Posted on Nov 30, 2008 10:27 AM

I am sorry, but I disagree with your analysis of iCal time zone functionality as "insane".

To have the world entirely you-centric is straightforward enough - don't use time zones at all: simply set the Time Zone in System Preferences to your home city; but when you move, leave this alone and change the time not the time zone. Turn off time zone support in iCal and never accept an invitation from someone who is in a different time zone.

Contrary to your assertion that no other calendar does this, most other calendars, including Google Calendar, work in precisely the same way as iCal and OS X because they are following the iCalendar standard. (Open Google Calendar, choose Settings and change "Your current time zone", and you'll see that the event times change. This is the equivalent to changing your location in OS X)

I work with people all over the world who schedule phone conferences etc in their local time. This has to be converted to my time zone for me to know what time that meeting's happening. If I move to another time zone before the meeting happens, I absolutely have to see the meeting time move as well - otherwise I will miss it. As an example, a colleague in San Francisco sets a meeting for Dec 12th at 9am. I am now in London, so this appears in my calendar as being at 5pm that day. When the meeting actually happens, I will be in Sydney and it will quite correctly show it occurring at 4am on the 13th.
29 replies

Oct 12, 2008 11:01 PM in response to Scott Rose

Hi there.

I agree the time-zone support bug is definitely insane. I am not even sure I understand why there is time-zone support for the calendar in the first place but no matter, it will definitely screw with all the times in iCal. I just recently moved to air syncing everything with MM and before that I don't remember this happening, but it is definitely happening now.

Apple, Apple, Apple........ please, please, please get this worked out! Fortunately I don't have to travel as much now but that won't last long.

Thanks for pointing this out Scott.

Nov 21, 2008 12:16 PM in response to Scott Rose

aaargh!!! this drives me bananas (i travel a LOT) and this is the first post i've seen that addresses the issue exactly as i'm finding it. if i make plans for dinner at 6p in new york next week (and i'm in houston when i make the plans,) ical does NOT help me by changing the time of my dinner to 7pm once i arrive at newark airport!

turning time zone support off does not solve the problem, as you so eloquently state, and i resent like **** having to go through my ENTIRE calendar and change EVERY SINGLE EVENT to 'floating,' both past and future. that's RIDICULOUS!!!!

if you do a google search--as i did-- you'll find this problem has existed for a long time. what i don't understand is why it hasn't been fixed yet. thanks for the post.

Dec 1, 2008 3:50 AM in response to Allan Ross

a. I mentioned Google Calendar because you cited it as a paragon. I wanted you to understand that it works the very same way as iCal.

b. I just don't understand why you want to use System Preferences to change your time zone - rather than just your time. That IS using half the functionality and you're defeating your own aims. If you turn off time zone support and keep your location static in the system preference, nothing will move around in iCal.

I think we have to agree to differ...
════════
_PROBLEM STATEMENT_:
Answer these questions from the forum posts on iCal time zones.
(a) At what time and on what date does the San Francisco colleague set the meeting?
(b) In which city was the person making dinner plans for New York when the plans were made?
(c) Which calendar does the reply to Allan Ross say works the very same way as iCal?

_DATASET EXCERPT_:
════════
"is_a_saddle": true, "energy_kJ_per_mol": 4.2, "changing_bonds_ang": ["O–H 1.19", "F–H 1.41", "O–H 1.23", "O–H 1.04"]}, {"between": ["the products' complex", "an adduct"], "is_a_saddle": true, "energy_kJ_per_mol": 9.1, "changing_bonds_ang": ["Si–O 2.50", "F–H 1.08", "O–H 1.28"]}, {"between": ["the products' complex", "an adduct"], "is_a_saddle": true, "energy_kJ_per_mol": 13.5, "changing_bonds_ang": ["Si–O 3.19"]}]}, "starts_in_the_search": 9269, "series": ["SiF₂ in a ring of O and SiH₂, in which what changes is the ring's size", "SiF₂–O in the ring SiF₂O(SiH₂O)₃ with each etchant"], "structures_ang": {"the separate cluster": ["F 0.216 1.779 -2.897", "Si 0.269 1.749 -1.304", "F 0.567 3.257 -0.882", "O -1.157 1.310 -0.744", "Si -2.205 0.443 0.187", "O -1.357 -0.577 1.136", "Si -0.278 -1.796 1.329", "O 1.046 -1.501 0.409", "Si 2.200 -0.486 -0.142", "O 1.479 0.828 -0.828", "H -3.086 -0.313 -0.723", "H -2.938 1.386 1.047", "H 0.104 -1.834 2.753", "H -0.870 -3.065 0.868", "H 3.033 -0.002 0.974", "H 2.976 -1.178 -1.184"], "the reactants' complex": ["F 0.460 -1.189 3.673", "Si 0.215 -0.638 2.188", "F 1.525 -1.115 1.416", "O 0.137 0.954 2.310", "Si -0.442 2.380 1.715", "O -1.939 2.181 1.093", "Si -2.875 1.481 -0.056", "O -2.991 -0.135 0.189", "Si -2.248 -1.557 0.487", "O -1.094 -1.380 1.651", "F -0.313 -0.313 -2.625", "F -0.115 0.373 -0.430", "O 1.396 -2.517 -2.586", "O 3.606 -1.347 -1.312", "O 2.462 1.034 -0.601", "H 0.490 2.921 0.713", "H -0.568 3.280 2.876", "H -4.234 2.030 0.119", "H -2.359 1.772 -1.405", "H -3.257 -2.472 1.050", "H -1.639 -2.108 -0.734", "H 1.497 0.833 -0.524", "H 2.182 -2.140 -2.130", "H 0.768 -1.769 -2.638", "H 3.826 -1.797 -0.482", "H 3.228 -0.474 -1.036", "H 2.526 1.704 -1.297", "H -0.242 0.005 -1.623"], "saddle 1": ["F -0.660 0.129 -2.215", "Si -1.765 0.370 -1.085", "F -3.063 0.545 -2.038", "O -1.690 1.803 -0.355", "Si -0.936 2.668 0.827", "O -0.934 1.867 2.250", "Si -0.611 0.455 3.018", "O -1.540 -0.761 2.428", "Si -1.784 -1.761 1.157", "O -2.168 -0.921 -0.210", "F -0.205 -3.294 -2.238", "F 0.244 0.050 0.234", "O 1.370 -1.979 -0.958", "O 3.155 -0.457 -2.393", "O 2.528 1.200 -0.333", "H -1.748 3.885 1.016", "H 0.436 3.007 0.410", "H 0.823 0.121 2.947", "H -1.031 0.647 4.421", "H -2.976 -2.570 1.471", "H -0.609 -2.618 0.926", "H 2.017 -1.532 -1.558", "H 0.449 -2.724 -1.703", "H 0.917 -1.230 -0.478", "H 2.787 -0.128 -3.227", "H 2.981 0.259 -1.730", "H 1.637 0.827 -0.093", "H 2.375 2.143 -0.493"], "intermediate 1": ["F 0.527 1.536 2.016", "Si -0.478 1.722 0.619", "F -1.474 1.967 -0.712", "O 0.855 1.524 -0.370", "Si 2.404 1.066 -0.033", "O 2.432 -0.389 0.722", "Si 1.978 -1.244 2.043", "O 0.354 -1.463 2.071", "Si -1.110 -0.749 2.250", "O -1.362 0.379 1.074", "F 0.593 -2.696 -1.376", "F -0.879 3.208 1.178", "O 0.330 1.092 -3.082", "O -3.022 -0.611 -0.967", "O -0.938 -1.271 -2.599", "H 3.083 2.079 0.799", "H 3.077 0.899 -1.334", "H 2.597 -2.578 1.937", "H 2.409 -0.539 3.269", "H -1.216 -0.142 3.592", "H -2.136 -1.789 2.049", "H -2.514 -0.188 -0.241", "H -0.263 1.751 -3.473", "H 0.443 1.374 -2.147", "H -3.421 -1.399 -0.567", "H -1.719 -1.046 -2.029", "H -0.047 -2.087 -1.878", "H -0.503 -0.404 -2.812"], "saddle 2": ["F -0.060 -2.844 -1.356", "Si -0.158 -1.411 -0.491", "F -0.904 -0.714 -1.853", "O -1.567 -1.737 0.375", "Si -3.152 -1.569 0.071", "O -3.561 0.002 -0.204", "Si -3.210 1.364 -1.040", "O -1.747 1.958 -0.610", "Si -0.133 1.653 -0.515", "O 0.183 0.176 0.100", "F 0.929 -2.035 0.615", "F 1.710 -1.044 -1.698", "O 1.039 0.346 2.675", "O 3.610 0.134 1.835", "O 3.461 0.267 -0.788", "H -3.556 -2.362 -1.114", "H -3.901 -2.001 1.269", "H -4.218 2.378 -0.672", "H -3.237 1.086 -2.492", "H 0.464 1.836 -1.855", "H 0.423 2.641 0.434", "H 2.477 -0.440 -1.263", "H 0.753 -0.426 3.186", "H 2.700 0.225 2.224", "H 0.667 0.209 1.768", "H 4.129 0.857 2.220", "H 3.358 1.199 -1.041", "H 3.502 0.248 0.220"], "intermediate 2": ["F -1.705 -1.544 0.269", "Si -0.856 -0.389 1.228", "F 0.017 0.751 2.164", "O -1.206 0.876 0.034", "Si -2.297 0.861 -1.169", "O -1.862 -0.136 -2.411", "Si -1.349 -1.648 -2.764", "O 0.101 -1.968 -2.076", "Si 0.894 -2.108 -0.639", "O 0.661 -0.817 0.337", "F -2.286 -0.017 2.074", "F -0.504 -1.598 2.375", "O 2.583 1.170 2.837", "O 0.676 2.752 -0.329", "O 2.416 0.976 0.252", "H -3.644 0.457 -0.706", "H -2.346 2.223 -1.746", "H -1.148 -1.702 -4.227", "H -2.351 -2.647 -2.337", "H 2.335 -2.135 -0.972", "H 0.490 -3.375 0.006", "H 1.706 0.198 0.269", "H 3.026 0.427 3.276", "H 1.627 0.941 2.833", "H -0.071 2.115 -0.144", "H 0.589 3.456 0.331", "H 2.665 1.091 1.228", "H 1.838 1.791 0.006"], "saddle 3": ["F -1.457 -1.595 0.705", "Si -0.583 -0.316 1.445", "F 0.381 0.925 2.102", "O -1.258 0.830 0.296", "Si -2.533 0.669 -0.699", "O -2.230 -0.356 -1.957", "Si -1.712 -1.856 -2.344", "O -0.140 -2.066 -1.927", "Si 0.935 -2.053 -0.690", "O 0.792 -0.686 0.234", "F -1.825 -0.030 2.555", "F 0.132 -1.430 2.506", "O 3.058 1.350 2.309", "O 0.384 2.911 -0.330", "O 2.325 1.116 -0.272", "H -3.737 0.184 0.012", "H -2.791 1.992 -1.308", "H -1.782 -1.978 -3.814", "H -2.551 -2.880 -1.687", "H 2.281 -1.990 -1.294", "H 0.768 -3.261 0.135", "H 1.546 0.196 -0.019", "H 3.552 0.592 2.657", "H 2.114 1.131 2.455", "H -0.271 2.204 -0.090", "H 0.105 3.236 -1.199", "H 1.706 1.899 -0.378", "H 2.791 1.263 0.595"], "intermediate 3": ["F -1.531 -1.582 0.974", "Si -0.871 -0.395 2.019", "F -0.031 0.724 2.950", "O -1.150 0.831 0.803", "Si -1.869 0.751 -0.647", "O -1.012 -0.194 -1.716", "Si -0.746 -1.793 -2.008", "O 0.513 -2.314 -1.097", "Si 1.235 -2.206 0.368", "O 0.821 -0.784 1.142", "F -2.341 -0.116 2.782", "F -0.470 -1.622 3.109", "O 1.485 1.205 -2.254", "O 0.306 3.126 1.205", "O 2.138 1.233 0.402", "H -3.246 0.216 -0.574", "H -1.859 2.110 -1.229", "H -0.337 -1.917 -3.419", "H -1.961 -2.577 -1.720", "H 2.691 -2.140 0.144", "H 0.841 -3.342 1.212", "H 1.367 0.071 0.864", "H 0.624 0.746 -2.208", "H 2.032 0.656 -2.836", "H -0.312 2.357 1.130", "H 0.064 3.714 0.474", "H 2.005 1.229 -0.580", "H 1.613 2.013 0.709"], "saddle 4": ["F -1.048 -1.126 2.973", "Si 0.262 -0.240 2.512", "F 0.911 0.360 3.884", "O 1.173 0.301 1.199", "Si 1.189 1.737 0.403", "O -0.136 1.940 -0.556", "Si -1.763 2.193 -0.493", "O -2.554 0.771 -0.395", "Si -2.550 -0.863 -0.237", "O -1.065 -1.459 0.095", "F 1.162 -1.653 2.517", "F -0.795 1.066 2.284", "O 2.884 -1.467 -0.088", "O 0.811 -1.781 -1.797", "O 0.365 0.623 -3.139", "H 2.350 1.697 -0.505", "H 1.276 2.865 1.352", "H -2.136 2.840 -1.766", "H -2.105 3.045 0.662", "H -3.062 -1.424 -1.509", "H -3.426 -1.210 0.899", "H 0.539 -0.256 -2.736", "H 3.103 -2.266 0.417", "H 1.638 -1.760 -1.246", "H 2.334 -0.922 0.520", "H 0.808 -2.638 -2.249", "H 0.235 1.202 -2.368", "H -0.398 -1.576 -0.633"], "the products' complex": ["F -3.973 -1.596 0.015", "Si -2.389 -1.229 -0.145", "F -1.414 -2.297 -0.905", "O -1.812 0.217 0.403", "Si -1.234 0.804 1.818", "O 0.188 0.100 2.222", "Si 1.078 -1.268 2.318", "O 1.276 -1.936 0.838", "Si 1.933 -1.804 -0.661", "O 1.651 -0.332 -1.322", "F -2.068 -2.004 1.327", "F -2.736 -0.532 -1.666", "O -0.419 0.605 -2.644", "O 2.013 2.066 -0.011", "O -0.167 3.045 -1.376", "H -0.978 2.243 1.620", "H -2.210 0.581 2.907", "H 2.397 -0.884 2.866", "H 0.404 -2.261 3.177", "H 1.375 -2.888 -1.492", "H 3.402 -1.915 -0.529", "H -0.877 3.211 -0.738", "H 0.811 -0.082 -1.819", "H -1.276 0.214 -2.384", "H 2.842 2.474 -0.303", "H 0.612 2.779 -0.827", "H -0.418 1.505 -2.232", "H 1.989 1.186 -0.456"]}, "run_times": ["search by a learned potential (OrbMol-v2) plus a model of solvation (28 atoms): 593 s on 32 vCPUs (AMD EPYC).", "convergence of saddles, with the descents to their ends, by B3LYP-D4 in C-PCM water, in PySCF, 10 runs (28 atoms): 362 to 1,052 s each on 16 vCPUs (AMD EPYC, Intel Xeon).", "relaxation of the lowest candidates by B3LYP-D4 in C-PCM water, in PySCF, 6 runs (28 atoms): 437 to 964 s each on 16 vCPUs (AMD EPYC, Intel Xeon).", "vibrations by B3LYP-D4 in C-PCM water, in PySCF, 9 runs (28 atoms): 683 to 963 s each on 32 vCPUs (AMD EPYC, Intel Xeon).", "def2-TZVPD single points in PySCF, in four functionals in SMD water, and in ωB97M-V also in C-PCM and a vacuum, 14 runs (28 atoms): 780 to 1,177 s each on 8 vCPUs (AMD EPYC, Intel Xeon).", "search by a learned potential (OrbMol-v2) plus a model of solvation, 3 runs (12 to 18 atoms): 50 to 333 s each on 16 vCPUs (AMD EPYC, Intel Xeon).", "relaxation of the lowest candidates by B3LYP-D4 in C-PCM water, in PySCF, 2 runs (16 to 18 atoms): 247 to 248 s each on 8 vCPUs (AMD EPYC).", "vibrations by B3LYP-D4 in C-PCM water, in PySCF, 2 runs (16 to 18 atoms): 256 to 374 s each on 16 vCPUs (AMD EPYC).", "relaxation of the lowest candidates by B3LYP-D4 in C-PCM water, in PySCF, 2 runs (2 to 12 atoms): 12 to 105 s each on 4 vCPUs (AMD EPYC).", "vibrations by B3LYP-D4 in C-PCM water, in PySCF, 2 runs (2 to 12 atoms): 7 to 189 s each on 4 vCPUs (AMD EPYC).", "search by a learned potential (OrbMol-v2) plus a model of solvation (2 atoms): 11 s on 4 vCPUs (AMD EPYC).", "def2-TZVPD single points in PySCF, in four functionals in SMD water, and in ωB97M-V also in C-PCM and a vacuum, 4 runs (2 to 18 atoms): 11 to 509 s each on 4 vCPUs (AMD EPYC, Intel Xeon)."]}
════════
_TASK RESULT_:
(a) The colleague sets it for 9am on Dec 12th.
(b) The person was in Houston.
(c) It says that Google Calendar works the very same way as iCal.